The Strange Death of Tory England by Geoffrey Wheatcroft
(Allen Lane, £20)

The Strange Death of Liberal England was the title of George Dangerfield’s book on the collapse of the Liberal party after the first world war. Now, after three heavy defeats in a row, it is no surprise that Geoffrey Wheatcroft has nabbed the title for his book on the state of the Tories. On the surface, a lot of it reads like the political gossip of the day preserved between hard covers. But beneath it there is a sustained argument that gets to the heart of the crisis facing Conservatism.

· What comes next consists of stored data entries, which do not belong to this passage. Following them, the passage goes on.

# Charges and bonding: Al5N3P2O12, polymorph S4

Calculated with VASP (r²SCAN+rVV10, r²SCAN and HSE06).

The nominal charges in Al5N3P2O12 are Al +3, N +5, P -3 and O -2.

Charges and bonding of Al5N3P2O12 in polymorph S4
Structure: S4 (P1), 44 atoms
Method: Bader basins of the density in r²SCAN with rVV10, by critic2

Bader charges (e) and basin volumes (Å³), as each element's mean (± is the change with lighter settings and to HSE06, and at least 0.01)
Al: +2.50 ± 0.01, nominal charge +3, volume 3.7, sites from +2.49 to +2.52
P: +3.42 ± 0.01, nominal charge -3, volume 5.6, sites from +2.27 to +3.81
N: -0.02 ± 0.01, nominal charge +5, volume 15.3, sites from -0.04 to +0.02
O: -1.61 ± 0.01, nominal charge -2, volume 16.8, sites from -1.67 to -1.57
Nominal charges are assumed with the formula, for every polymorph alike, and need not be this structure's oxidation states

Hirshfeld charges (e), as each element's mean
Al +0.43, P +0.45, N +0.05, O -0.26

Least density on the line between neighbours (e/Å³), as a mean, with their mean distance and the ELF there
N–N: 4.80 at 1.10 Å, ELF 0.87
P–O: 1.45 at 1.56 Å, ELF 0.78
Al–O: 0.60 at 1.80 Å, ELF 0.73
Al–Al: 0.24 at 2.56 Å, ELF 0.14
Only the outer shell of Al counts in this ELF, which raises it beside that element even where a bond is ionic. A high value there doesn't show covalent bonding.

Range of the smooth density's electrostatic energy at the nuclei, among each element's sites (eV; not core levels: no exchange, correlation or one-centre terms)
Al 0.82, P 1.92, N 0.57, O 2.53

Wall time and hardware
Rough PBE steps, only to start the orbitals (for the charges), in VASP at 600 eV, 44 atoms of S4 (P1), 8 k-points, 152 bands: 135 s on 16 CPU cores (AMD EPYC)
r²SCAN+rVV10, self-consistent (for the charges), in VASP at 600 eV, 44 atoms of S4 (P1), 8 k-points, 152 bands: 238 s on 16 CPU cores (AMD EPYC)
r²SCAN+rVV10, ELF of converged orbitals (for the charges), in VASP at 600 eV, 44 atoms of S4 (P1), 8 k-points, 152 bands: 10 s on 16 CPU cores (AMD EPYC)
Rough PBE steps, only to start the orbitals (for the charges' error bars), in VASP at 500 eV, 44 atoms of S4 (P1), 2 k-points, 152 bands: 48 s on 16 CPU cores (AMD EPYC)
r²SCAN, self-consistent (for the charges' error bars), in VASP at 500 eV, 44 atoms of S4 (P1), 2 k-points, 152 bands: 82 s on 16 CPU cores (AMD EPYC)
HSE06, self-consistent from converged r²SCAN orbitals (for the charges' error bars), in VASP at 500 eV, 44 atoms of S4 (P1), 2 k-points, 128 bands: 282 s on 16 CPU cores (AMD EPYC)
Bader basins in critic2, 44 atoms of S4 (P1), grid 128×150×160: 12.4 s with 16 CPU threads (AMD EPYC)
Hirshfeld charges in critic2, 44 atoms of S4 (P1), grid 128×150×160: 24.7 s with 16 CPU threads (AMD EPYC)
# Thermal expansion and heat capacity: NaTi3Al3Br4Cl18, polymorph F1

The nominal charges in NaTi3Al3Br4Cl18 are Na +1, Ti +4, Al +3, Br -1 and Cl -1.

The phonons here are calculated in the learned interatomic potential that was used for the structure search.

Polymorph F1 is an ensemble of orderings. The values are for ordering F1-1070 (P1, 58 atoms), ordering F1-533 (P1, 58 atoms), ordering F1-216 (P1, 58 atoms) and ordering F1-804 (P1, 58 atoms), which stand for 47%, 15%, 15% and 13% of its weight at 300 K, each for itself and for any uncalculated orderings that are assigned to it. Its values are their averages with those weights, scaled to add up to one, at every temperature, and a spread is their weighted standard deviation. Each is a periodic ordering, so disorder within a crystal isn't included.

## Ordering F1-1070

The ordering (P1, 58 atoms) was taken from DFT and relaxed again in the learned potential, since phonons need a structure at rest in the forces that are used. Its volume went from 30.097 to 29.924 Å³ per atom, a change of −0.6%, and the furthest that an atom moved within the cell was 0.085 Å. The conventional cell is then a = 9.297, b = 12.947 and c = 14.539 Å, with α = 95.7°, β = 93.9° and γ = 92.4°.

The force constants come from moving each of the 58 atoms of the primitive cell by ±0.02 Å along three axes, in a supercell of 1508 atoms whose shortest repeat is 37.2 Å. On a mesh of 8×6×6 wave vectors, which avoids Γ, the frequencies reach 18.17 THz and average 5.66 THz. As interpolated, the lowest is imaginary, at 0.07i THz, and the 0.02% of the modes that are imaginary or under 0.1 THz are left out of every sum.

The softest interpolated modes were calculated again in supercells that hold their wave vectors, which are given in the conventional cell's reciprocal axes.

| q | Atoms in the supercell | Lowest mode as interpolated (THz) | Calculated directly (THz) |
| --- | --- | --- | --- |
| (−1/5, 0, 0) | 290 | 0.12i | 0.26 |
| (1/6, 0, 0) | 348 | 0.14i | 0.22 |

## Ordering F1-533

The ordering (P1, 58 atoms) was taken from DFT and relaxed again in the learned potential, since phonons need a structure at rest in the forces that are used. Its volume went from 30.031 to 29.920 Å³ per atom, a change of −0.4%, and the furthest that an atom moved within the cell was 0.080 Å. The conventional cell is then a = 9.311, b = 12.994 and c = 14.487 Å, with α = 96.1°, β = 94.7° and γ = 92.1°.

The force constants come from moving each of the 58 atoms of the primitive cell by ±0.02 Å along three axes, in a supercell of 1508 atoms whose shortest repeat is 36.9 Å. On a mesh of 8×6×6 wave vectors, which avoids Γ, the frequencies reach 18.16 THz and average 5.66 THz. As interpolated, the lowest is imaginary, at 0.08i THz, and the 0.02% of the modes that are imaginary or under 0.1 THz are left out of every sum.

The softest interpolated modes were calculated again in supercells that hold their wave vectors, which are given in the conventional cell's reciprocal axes.

| q | Atoms in the supercell | Lowest mode as interpolated (THz) | Calculated directly (THz) |
| --- | --- | --- | --- |
| (−1/5, 0, 0) | 290 | 0.12i | 0.27 |
| (1/6, 0, 0) | 348 | 0.14i | 0.23 |

## Ordering F1-216

The ordering (P1, 58 atoms) was taken from DFT and relaxed again in the learned potential, since phonons need a structure at rest in the forces that are used. Its volume went from 30.017 to 29.913 Å³ per atom, a change of −0.3%, and the furthest that an atom moved within the cell was 0.123 Å. The conventional cell is then a = 9.313, b = 12.979 and c = 14.485 Å, with α = 95.8°, β = 94.5° and γ = 92.1°.

The force constants come from moving each of the 58 atoms of the primitive cell by ±0.02 Å along three axes, in a supercell of 1508 atoms whose shortest repeat is 36.9 Å. On a mesh of 8×6×6 wave vectors, which avoids Γ, the frequencies reach 18.16 THz and average 5.66 THz. As interpolated, the lowest is imaginary, at 0.03i THz, and the 0.02% of the modes that are imaginary or under 0.1 THz are left out of every sum.

The softest interpolated modes were calculated again in supercells that hold their wave vectors, which are given in the conventional cell's reciprocal axes.

| q | Atoms in the supercell | Lowest mode as interpolated (THz) | Calculated directly (THz) |
| --- | --- | --- | --- |
| (−1/12, −1/12, −1/12) | 696 | 0.06i | 0.17 |
| (1/6, 0, 0) | 348 | 0.11i | 0.23 |

## Ordering F1-804

The ordering (P1, 58 atoms) was taken from DFT and relaxed again in the learned potential, since phonons need a structure at rest in the forces that are used. Its volume went from 30.129 to 30.004 Å³ per atom, a change of −0.4%, and the furthest that an atom moved within the cell was 0.061 Å. The conventional cell is then a = 9.308, b = 12.988 and c = 14.521 Å, with α = 95.4°, β = 94.6° and γ = 92.2°.

The force constants come from moving each of the 58 atoms of the primitive cell by ±0.02 Å along three axes, in a supercell of 1392 atoms whose shortest repeat is 36.9 Å. On a mesh of 8×6×6 wave vectors, which avoids Γ, the frequencies reach 18.16 THz and average 5.66 THz. As interpolated, the lowest is imaginary, at 0.11i THz, and the 0.04% of the modes that are imaginary or under 0.1 THz are left out of every sum.

The softest interpolated modes were calculated again in supercells that hold their wave vectors, which are given in the conventional cell's reciprocal axes.

| q | Atoms in the supercell | Lowest mode as interpolated (THz) | Calculated directly (THz) |
| --- | --- | --- | --- |
| (−1/13, 1/13, −3/13) | 754 | 0.13i | 0.22 |
| (0, 0, 1/6) | 348 | 0.10i | 0.14 |

The harmonic modes give the following.

| T (K) | Heat capacity at a fixed cell (J/(K mol of atoms)) | Vibrational entropy (J/(K mol of atoms)) |
| --- | --- | --- |
| 50 | 10.83 | 9.00 |
| 100 | 15.94 | 18.34 |
| 150 | 18.64 | 25.35 |
| 200 | 20.43 | 30.98 |
| 250 | 21.63 | 35.67 |
| 300 | 22.44 | 39.69 |
| 350 | 23.00 | 43.20 |
| 400 | 23.40 | 46.30 |
| 450 | 23.69 | 49.07 |
| 500 | 23.91 | 51.58 |
| 600 | 24.20 | 55.97 |
| 700 | 24.39 | 59.71 |
| 800 | 24.51 | 62.98 |
| 900 | 24.60 | 65.87 |
| 1000 | 24.66 | 68.47 |

As a test, six supercells were drawn from the harmonic phonons' own distribution of displacements, with zero-point motion. This is the rms force that the harmonic constants miss in them, as a share of the whole, at the first of 100, 300 and 600 K where it passes 40%. The test's supercell is smaller than the phonons', and has harmonic constants of its own. A large share need not shift an element's mean frequency much.

| T (K) | All atoms of ordering F1-1070 | Na | Al | Ti | Cl | Br |
| --- | --- | --- | --- | --- | --- | --- |
| 300 | 47% | 48% | 30% | 35% | 55% | 52% |

| T (K) | All atoms of ordering F1-533 | Na | Al | Ti | Cl | Br |
| --- | --- | --- | --- | --- | --- | --- |
| 300 | 50% | 51% | 33% | 39% | 58% | 55% |

| T (K) | All atoms of ordering F1-216 | Na | Al | Ti | Cl | Br |
| --- | --- | --- | --- | --- | --- | --- |
| 300 | 51% | 46% | 34% | 36% | 59% | 60% |

| T (K) | All atoms of ordering F1-804 | Na | Al | Ti | Cl | Br |
| --- | --- | --- | --- | --- | --- | --- |
| 100 | 26% | 47% | 22% | 20% | 29% | 34% |
| 300 | 50% | 56% | 33% | 40% | 58% | 58% |

Ordering F1-1070's thermal expansion couldn't be calculated. To first order, warming to 300 K would strain it by 1.9% in the mean and 2.6% along one direction, and that theory is used only up to 1.7% and 3%. On the 8×6×6 mesh that gives the expansion, which can miss softer modes between its points, its lowest interpolated branch reaches 0.07i THz, and so soft a branch can make the strains from warming far too large. Ordering F1-533's thermal expansion couldn't be calculated. To first order, warming to 300 K would strain it by 1.8% in the mean and 2.2% along one direction, and that theory is used only up to 1.7% and 3%. On the 8×6×6 mesh that gives the expansion, which can miss softer modes between its points, its lowest interpolated branch reaches 0.08i THz, and so soft a branch can make the strains from warming far too large. Ordering F1-216's thermal expansion couldn't be calculated. To first order, warming to 300 K would strain it by 1.8% in the mean and 2.1% along one direction, and that theory is used only up to 1.7% and 3%. On the 8×6×6 mesh that gives the expansion, which can miss softer modes between its points, its lowest interpolated branch reaches 0.03i THz, and so soft a branch can make the strains from warming far too large. Ordering F1-804's thermal expansion couldn't be calculated. To first order, warming to 300 K would strain it by 1.8% in the mean and 2.3% along one direction, and that theory is used only up to 1.7% and 3%. On the 8×6×6 mesh that gives the expansion, which can miss softer modes between its points, its lowest interpolated branch reaches 0.11i THz, and so soft a branch can make the strains from warming far too large. With the force constants interpolated between the supercell's own wave vectors, ordering F1-1070 has imaginary modes down to 0.14i THz, which are left out of any sum that meets them. At q = (1/6, 0, 0) in the conventional cell's reciprocal axes, interpolation gives 0.14i THz, and a supercell that holds that wave vector gives 0.22 THz. So that mode is an artefact of the interpolation. With the force constants interpolated between the supercell's own wave vectors, ordering F1-533 has imaginary modes down to 0.14i THz, which are left out of any sum that meets them. At q = (1/6, 0, 0) in the conventional cell's reciprocal axes, interpolation gives 0.14i THz, and a supercell that holds that wave vector gives 0.23 THz. So that mode is an artefact of the interpolation. With the force constants interpolated between the supercell's own wave vectors, ordering F1-216 has imaginary modes down to 0.11i THz, which are left out of any sum that meets them. At q = (1/6, 0, 0) in the conventional cell's reciprocal axes, interpolation gives 0.11i THz, and a supercell that holds that wave vector gives 0.23 THz. So that mode is an artefact of the interpolation. With the force constants interpolated between the supercell's own wave vectors, ordering F1-804 has imaginary modes down to 0.13i THz, which are left out of any sum that meets them. At q = (−1/13, 1/13, −3/13) in the conventional cell's reciprocal axes, interpolation gives 0.13i THz, and a supercell that holds that wave vector gives 0.22 THz. So that mode is an artefact of the interpolation. In ordering F1-1070 47% of the rms force at 300 K isn't harmonic, so its values at that temperature and above are rough. In ordering F1-533 50% of the rms force at 300 K isn't harmonic, so its values at that temperature and above are rough. In ordering F1-216 51% of the rms force at 300 K isn't harmonic, so its values at that temperature and above are rough. In ordering F1-804 50% of the rms force at 300 K isn't harmonic, so its values at that temperature and above are rough. For Na in ordering F1-804 47% of the rms force isn't harmonic at 100 K, so that element's motion is rough from there. No separate long-range electric term is added to the phonons, so the splitting of longitudinal from transverse optical modes is missing at Γ and rough near it. Values above room temperature assume that the phase survives.

DAV:  22    -0.125410223732E+04   -0.25324E-02   -0.25229E-02 49920   0.692E-01    0.108E-01
DAV:  23    -0.125410406174E+04   -0.18244E-02   -0.18226E-02 49920   0.543E-01    0.122E-01
DAV:  24    -0.125410537258E+04   -0.13108E-02   -0.13148E-02 49920   0.495E-01    0.134E-01
DAV:  25    -0.125410628875E+04   -0.91617E-03   -0.93033E-03 49920   0.395E-01    0.130E-01
DAV:  26    -0.125410695475E+04   -0.66601E-03   -0.66910E-03 49920   0.351E-01    0.900E-02
DAV:  27    -0.125410743133E+04   -0.47658E-03   -0.48347E-03 49740   0.279E-01    0.714E-02
DAV:  28    -0.125410777440E+04   -0.34307E-03   -0.35113E-03 48555   0.253E-01    0.330E-02
DAV:  29    -0.125410802966E+04   -0.25526E-03   -0.25454E-03 47070   0.203E-01    0.308E-02
DAV:  30    -0.125410821088E+04   -0.18121E-03   -0.18436E-03 45015   0.181E-01    0.217E-02
DAV:  31    -0.125410834409E+04   -0.13321E-03   -0.13471E-03 43035   0.147E-01    0.184E-02
DAV:  32    -0.125410844075E+04   -0.96659E-04   -0.97378E-04 39705   0.131E-01    0.173E-02
DAV:  33    -0.125410851203E+04   -0.71286E-04   -0.70806E-04 36300   0.107E-01    0.231E-02
DAV:  34    -0.125410856242E+04   -0.50390E-04   -0.50732E-04 31515   0.945E-02    0.246E-02
DAV:  35    -0.125410859876E+04   -0.36338E-04   -0.37076E-04 29715   0.757E-02    0.253E-02
DAV:  36    -0.125410862521E+04   -0.26444E-04   -0.26752E-04 27540   0.703E-02    0.266E-02
DAV:  37    -0.125410864389E+04   -0.18684E-04   -0.19387E-04 25260   0.564E-02    0.263E-02
DAV:  38    -0.125410865752E+04   -0.13625E-04   -0.13863E-04 23355   0.536E-02
   1 F= -.12541087E+04 E0= -.12541087E+04  d E =-.247633E-12  mag=    56.0000

S28, as DFT relaxed it:
Pm; a 19.052, b 3.846, c 19.087, α 90.0, β 107.3, γ 90.0
Gd 1b 0.493 0.500 0.906
Gd 1b 0.887 0.500 0.980
Gd 1b 0.544 0.500 0.708
Gd 1b 0.697 0.500 0.046
Gd 1b 0.010 0.500 0.396
Gd 1b 0.410 0.500 0.506
Gd 1b 0.054 0.500 0.181
Gd 1b 0.207 0.500 0.544
Tl 1b 0.288 0.500 0.186
Tl 1b 0.696 0.500 0.275
Tl 1b 0.274 0.500 0.987
Tl 1b 0.492 0.500 0.292
Tl 1b 0.795 0.500 0.700
Tl 1b 0.175 0.500 0.772
Tl 1b 0.777 0.500 0.465
Tl 1a 0.998 0.000 0.786
Sn 1a 0.483 0.000 0.090
Sn 1a 0.350 0.000 0.726
Sn 1a 0.084 0.000 0.983
Sn 1a 0.719 0.000 0.851
Sn 1a 0.955 0.000 0.572
Sn 1a 0.868 0.000 0.214
Sn 1a 0.595 0.000 0.478
Sn 1a 0.231 0.000 0.356
S 1a 0.730 0.000 0.157
S 1b 0.144 0.500 0.067
S 1a 0.412 0.000 0.963
S 1a 0.658 0.000 0.719
S 1a 0.591 0.000 0.986
S 1a 0.781 0.000 0.994
S 1a 0.464 0.000 0.422
S 1b 0.342 0.500 0.814
S 1b 0.376 0.500 0.647
S 1b 0.645 0.500 0.872
S 1a 0.158 0.000 0.896
S 1a 0.848 0.000 0.859
S 1a 0.401 0.000 0.160
S 1a 0.490 0.000 0.794
S 1b 0.567 0.500 0.128
S 1a 0.498 0.000 0.600
S 1a 0.217 0.000 0.655
S 1b 0.649 0.500 0.555
S 1a 0.917 0.000 0.441
S 1a 0.165 0.000 0.220
S 1a 0.096 0.000 0.493
S 1a 0.296 0.000 0.496
S 1b 0.997 0.500 0.909
S 1b 0.862 0.500 0.301
S 1b 0.889 0.500 0.132
S 1b 0.154 0.500 0.383
S 1a 0.637 0.000 0.373
S 1b 0.320 0.500 0.352
S 1a 0.840 0.000 0.599
S 1a 0.007 0.000 0.275
S 1b 0.028 0.500 0.633
S 1a 0.992 0.000 0.061
Gd has 8 S at 2.77–3.30 Å; Tl has 4 to 8 S at 2.99–3.80 Å; Sn has 4 to 6 S at 2.34–2.66 Å.

The relaxation of S28 on the coarser k-mesh, printed by the script:
step    energy/eV  volume/Å³  force/(eV/Å)  pressure/GPa  cycles
   1  -1253.85107   1309.359        0.1485         1.455      46
   2   -1253.9279   1333.617        0.1517         0.547      53
   3  -1253.97584   1335.407         0.052         0.031      34
   4  -1253.97724   1335.789        0.0936         0.017      31
   5  -1253.97834   1335.258        0.0483         0.038      29
   6  -1253.97793    1335.06        0.0394         0.044      30

VASP's OSZICAR for S28, on the final 6×2×2 k-mesh:
       N       E                     dE             d eps       ncg     rms          rms(c)
DAV:   1     0.903834842503E+04    0.90383E+04   -0.22128E+05 45615   0.661E+03
DAV:   2     0.278798461108E+04   -0.62504E+04   -0.52425E+04 40320   0.173E+03
DAV:   3     0.302244868600E+01   -0.27850E+04   -0.25152E+04 41175   0.577E+02
DAV:   4    -0.106437648691E+04   -0.10674E+04   -0.98882E+03 48435   0.382E+02
DAV:   5    -0.129489490363E+04   -0.23052E+03   -0.22642E+03 46935   0.266E+02
DAV:   6    -0.135025313450E+04   -0.55358E+02   -0.54797E+02 49920   0.123E+02    0.725E+02
DAV:   7    -0.124313285291E+04    0.10712E+03   -0.21928E+02 45135   0.989E+01    0.257E+02
DAV:   8    -0.125127905779E+04   -0.81462E+01   -0.49724E+01 49650   0.394E+01    0.203E+02
DAV:   9    -0.125080044992E+04    0.47861E+00   -0.29604E+01 49320   0.324E+01    0.144E+02
DAV:  10    -0.125347853465E+04   -0.26781E+01   -0.10159E+01 48870   0.180E+01    0.716E+01
DAV:  11    -0.125410363433E+04   -0.62510E+00   -0.31605E+00 49920   0.913E+00    0.588E+01
DAV:  12    -0.125388403501E+04    0.21960E+00   -0.17620E+00 49305   0.738E+00    0.358E+01
DAV:  13    -0.125394136519E+04   -0.57330E-01   -0.81985E-01 49920   0.359E+00    0.195E+01
DAV:  14    -0.125398365329E+04   -0.42288E-01   -0.46931E-01 49920   0.318E+00    0.108E+01
DAV:  15    -0.125401031924E+04   -0.26666E-01   -0.29549E-01 49920   0.215E+00    0.734E+00
DAV:  16    -0.125402936832E+04   -0.19049E-01   -0.20520E-01 49920   0.202E+00    0.273E+00
DAV:  17    -0.125404344796E+04   -0.14080E-01   -0.14198E-01 49920   0.151E+00    0.686E-01
DAV:  18    -0.125405325801E+04   -0.98100E-02   -0.98052E-02 49920   0.141E+00    0.263E-01
DAV:  19    -0.125406015564E+04   -0.68976E-02   -0.69334E-02 49920   0.106E+00    0.264E-01
DAV:  20    -0.125406505401E+04   -0.48984E-02   -0.48779E-02 49920   0.994E-01    0.210E-01
DAV:  21    -0.125406853105E+04   -0.34770E-02   -0.34604E-02 49920   0.744E-01    0.149E-01
DAV:  22    -0.125407101129E+04   -0.24802E-02   -0.24723E-02 49920   0.710E-01    0.108E-01
DAV:  23    -0.125407276290E+04   -0.17516E-02   -0.17494E-02 49920   0.523E-01    0.133E-01
DAV:  24    -0.125407400839E+04   -0.12455E-02   -0.12496E-02 49920   0.498E-01    0.147E-01
DAV:  25    -0.125407488746E+04   -0.87907E-03   -0.89060E-03 49920   0.373E-01    0.152E-01
DAV:  26    -0.125407552187E+04   -0.63441E-03   -0.64231E-03 49920   0.352E-01    0.101E-01
DAV:  27    -0.125407597998E+04   -0.45811E-03   -0.46315E-03 49740   0.274E-01    0.905E-02
DAV:  28    -0.125407631223E+04   -0.33225E-03   -0.33623E-03 48120   0.252E-01    0.423E-02
DAV:  29    -0.125407655175E+04   -0.23952E-03   -0.24201E-03 46770   0.199E-01    0.201E-02
DAV:  30    -0.125407672426E+04   -0.17251E-03   -0.17429E-03 43890   0.179E-01    0.170E-02
DAV:  31    -0.125407684836E+04   -0.12410E-03   -0.12586E-03 41730   0.141E-01    0.121E-02
DAV:  32    -0.125407693758E+04   -0.89218E-04   -0.91007E-04 38565   0.129E-01    0.109E-02
DAV:  33    -0.125407700064E+04   -0.63068E-04   -0.65316E-04 34890   0.103E-01    0.543E-03
DAV:  34    -0.125407704608E+04   -0.45435E-04   -0.46765E-04 31230   0.922E-02    0.622E-03
DAV:  35    -0.125407707987E+04   -0.33791E-04   -0.33824E-04 28500   0.727E-02    0.679E-03
DAV:  36    -0.125407710580E+04   -0.25930E-04   -0.24252E-04 26205   0.677E-02    0.144E-02
DAV:  37    -0.125407712361E+04   -0.17805E-04   -0.17550E-04 24765   0.537E-02    0.184E-02
DAV:  38    -0.125407713571E+04   -0.12106E-04   -0.12484E-04 23190   0.520E-02
   1 F= -.12540771E+04 E0= -.12540771E+04  d E =-.446615E-44  mag=    56.0000

S19, as DFT relaxed it:
Cmc21; a 3.803, b 31.711, c 11.177, α 90.0, β 90.0, γ 90.0
Gd 4a 0.000 0.576 0.935
Gd 4a 0.500 0.957 0.778
Tl 4a 0.000 0.720 0.799
Tl 4a 0.500 0.673 0.539
Sn 4a 0.500 0.682 0.084
Sn 4a 0.500 0.559 0.602
S 4a 0.500 0.590 0.400
S 4a 0.500 0.823 0.722
S 4a 0.500 0.643 0.900
S 4a 0.500 0.576 0.119
S 4a 0.000 0.976 0.310
S 4a 0.000 0.606 0.684
S 4a 0.000 0.508 0.546
S 4a 0.000 0.750 0.488
Gd has 8 S at 2.78–3.19 Å; Tl has 4 or 5 S at 3.00–3.29 Å; Sn has 4 or 6 S at 2.40–2.59 Å.

The relaxation of S19 on the coarser k-mesh, printed by the script:
step   energy/eV  volume/Å³  force/(eV/Å)  pressure/GPa  cycles
   1  -626.82774    660.454        0.1704         1.475      42
   2  -626.86303    673.733         0.172         0.591      34
   3  -626.89286    676.289        0.1503         -0.13      39
   4  -626.90757    673.729        0.0604        -0.041      36
   5  -626.91037    674.078        0.0356         0.058      21
   6  -627.07107    674.078        0.1178         0.005      42
   7  -627.03992    660.671        0.1121         0.909      33
   8  -626.91089    674.078        0.0221         0.062      31
   9  -626.87612    687.633        0.0358        -0.741      23
  10  -626.91127    674.176        0.0161         0.031      23
  11  -627.06939    674.176        0.1192        -0.063      41
  12   -627.0382    660.765        0.1114         0.851      32
  13  -627.08159    672.911        0.0988         0.119      33
  14  -627.07961    673.337        0.0934        -0.004      32
  15  -627.08168     673.89        0.0265        -0.017      27

VASP's OSZICAR for S19, on the final 6×2×2 k-mesh:
       N       E                     dE             d eps       ncg     rms          rms(c)
DAV:   1     0.423667639573E+04    0.42367E+04   -0.11474E+05 19866   0.657E+03
DAV:   2     0.109995130731E+04   -0.31367E+04   -0.27516E+04 20157   0.172E+03
DAV:   3    -0.201838003492E+03   -0.13018E+04   -0.11940E+04 20229   0.534E+02
DAV:   4    -0.595827628133E+03   -0.39399E+03   -0.37488E+03 21285   0.340E+02
DAV:   5    -0.664919157862E+03   -0.69092E+02   -0.68015E+02 21597   0.178E+02
DAV:   6    -0.678305606234E+03   -0.13386E+02   -0.13220E+02 21840   0.866E+01    0.345E+02
DAV:   7    -0.622616056450E+03    0.55690E+02   -0.84127E+01 19365   0.915E+01    0.139E+02
DAV:   8    -0.625972063696E+03   -0.33560E+01   -0.18985E+01 21777   0.311E+01    0.117E+02
DAV:   9    -0.626248863116E+03   -0.27680E+00   -0.99975E+00 21588   0.260E+01    0.719E+01
DAV:  10    -0.626872345903E+03   -0.62348E+00   -0.38381E+00 21390   0.144E+01    0.422E+01
DAV:  11    -0.627010026634E+03   -0.13768E+00   -0.11369E+00 21840   0.755E+00    0.199E+01
DAV:  12    -0.627013031437E+03   -0.30048E-02   -0.48771E-01 21840   0.482E+00    0.197E+01
DAV:  13    -0.627029759119E+03   -0.16728E-01   -0.27598E-01 21786   0.349E+00    0.559E+00
DAV:  14    -0.627043021149E+03   -0.13262E-01   -0.20328E-01 21840   0.248E+00    0.483E+00
DAV:  15    -0.627053819684E+03   -0.10799E-01   -0.12504E-01 21840   0.215E+00    0.295E+00
DAV:  16    -0.627061957908E+03   -0.81382E-02   -0.87754E-02 21840   0.163E+00    0.113E+00
DAV:  17    -0.627067618145E+03   -0.56602E-02   -0.58186E-02 21840   0.147E+00    0.394E-01
DAV:  18    -0.627071716219E+03   -0.40981E-02   -0.40798E-02 21840   0.112E+00    0.204E-01
DAV:  19    -0.627074526186E+03   -0.28100E-02   -0.28103E-02 21840   0.993E-01    0.116E-01
DAV:  20    -0.627076510440E+03   -0.19843E-02   -0.19911E-02 21840   0.763E-01    0.221E-01
DAV:  21    -0.627077935214E+03   -0.14248E-02   -0.14176E-02 21840   0.687E-01    0.546E-02
DAV:  22    -0.627078939249E+03   -0.10040E-02   -0.10023E-02 21840   0.552E-01    0.111E-01
DAV:  23    -0.627079643346E+03   -0.70410E-03   -0.70538E-03 21840   0.477E-01    0.165E-01
DAV:  24    -0.627080143741E+03   -0.50039E-03   -0.50629E-03 21840   0.379E-01    0.990E-02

The book’s central thesis is that Thatcherism, using free market economics to wage war on Britain’s established institutions, has made Conservatism of the sort we have known for 150 years unsustainable. Now Conservatives have to settle for a thin language of freedom without obligation, and to talk to voters only as consumers, not citizens. Wheatcroft manifestly prefers traditional Tory squires to left-wing academics, but ironically his book is a most accessible and readable version of a thesis that has been put forward by a variety of thinkers from the left, such as Anthony Giddens, John Gray and David Selbourne. They too are transfixed by the phenomenon of Thatcherism and see it as having destroyed the very institutions needed to sustain the Conservative party and a Conservative way of thinking. They argue that, like some strange insect from one of David Attenborough’s nature films, the Conservative party destroyed itself in the very act of creating today’s Britain.